ABSTRACT

For Christine Holmlund the butch clone and the femme lesbian, together with the passing black, are figures who are connected to ‘resistance and power’ through a refusal of the body as ‘truth’ (Cohan and Hark 1993:219). Though acutely aware of the ambivalence of these identities/performances, she contrasts the familiar anxious masquerade addressed by feminist critics with the potential for pleasure that is located in both the cinematic and the social performance of identities, a process that might in turn open up the contradictions of hierarchical systems of gender and race. Elsewhere Jane Gaines has written of ‘the radical possibilities of what might be called spectatorial cross-dressing’, addressing the mobility of identification that is invited by the cinema (Gaines and Herzog 1990:25). Popular texts offer both the powerful and the disempowered (though on quite different terms) a relatively risk-free identification with an other or series of others. The cinema produces fictionalised and fantasised versions of cultural identities.
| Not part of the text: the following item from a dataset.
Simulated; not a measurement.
{"formula": "V2O3", "space_group": "R-3c", "property": "sound speeds, the Debye temperature, and rough estimates of the thermal conductivity", "method": {"name": "Christoffel's equation for sound, starting from the crystal as relaxed in revPBE", "program": "dft", "run_in": "revPBE", "by_quantity": ["Debye temperature, longitudinal speed of sound, transverse speed of sound: revPBE, from the elastic constants"], "in_general": "The elastic constants, from strained cells in the ground state's own method, give the speeds and the Debye temperature. Cahill's model gives the conductivity of a glass, and Slack's formula a rough one for the crystal, with no scattering calculated and the anharmonicity guessed from Poisson's ratio. In our test on 51 measured crystals, with r²SCAN's elastic constants, Slack's was typically off by a factor of 2.6, either way. The ground state's own program gives the stresses. Our own scripts fit the elastic constants to them, and apply the published formulas.", "caveats": ["The ground state's runs didn't search the filling of the open d or f shell, so a state of lower energy, perhaps with a gap, may have been missed."]}, "structure": {"cell": {"a": 4.939, "c": 14.341}, "sites": [["V", "12c", 0, 0, 0.1564], ["O", "18e", 0.319, 0, 0.25]], "relaxed_in": "revPBE", "starting_structure": "a measured one from the Crystallography Open Database"}, "values": {"longitudinal_sound_speed_of_a_polycrystal_in_km/s": 8.05, "shear_sound_speed_of_a_polycrystal_in_km/s": 4.36, "Debye_mean_of_the_sound_speeds_in_km/s": 4.83, "highest_sound_speed_in_any_direction_in_km/s": 8.63, "lowest_sound_speed_in_any_direction_in_km/s": 3.9, "acoustic_impedance_of_a_polycrystal_in_MRayl": 39.7, "Debye_temperature_from_the_elastic_constants_in_K": 666, "least_lattice_thermal_conductivity_at_300_K_by_Cahill's_model_in_W/(m_K)": 1.47, "lattice_thermal_conductivity_at_300_K_by_Slack's_formula_in_W/(m_K)": null}, "notes_on_the_results": {"notes": ["Sound, from the elastic constants by the DFT code's revPBE: in a polycrystal 8.05 km/s lengthwise and 4.36 in shear, from a bulk modulus of 195 GPa, a shear modulus of 93.6 GPa and a density of 4.93 g/cm³. Its acoustic impedance is 39.7 MRayl.", "The three waves' speeds in km/s are 7.63, 5.07 and 3.96 along a; 8.14, 4.98 and 4.98 along c. Over all directions they range from 3.90 to 8.63.", "Debye temperature: 666 K, from a mean speed of 4.83 km/s, which is over the single crystal's directions and weights the slowest waves most.", "Cahill's model gives 1.47 W/(m K) at 300 K for the conductivity that its lattice would have as a glass, which is roughly the least that it could have.", "In revPBE it is a metal, whose electrons carry and scatter heat, so Slack's estimate is left out."]}, "run_times": {"this_calculation": ["revPBE relaxation in a fixed cell for the elastic constants, 9 runs (20 atoms, 770 k-points, spin-polarised): from 3.7 min (5 steps) to 15 min (7 steps) on 16 vCPUs, summing to 71 min."]}}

The cinematic spectator’s participation in a proffered transgression is quite different from the account of public identification offered by Marjorie Garber in her discussion of transvestite and transsexual experience, one in which:

The ‘men’s room’ problem is really a challenge to the way…cultural binarism is read…. The public restroom appears repeatedly in transvestite accounts of passing in part because it so directly posits the binarism of gender (choose either one door or the other) in apparently inflexible terms, and also (what is really part of the same point) because it marks a place of taboo.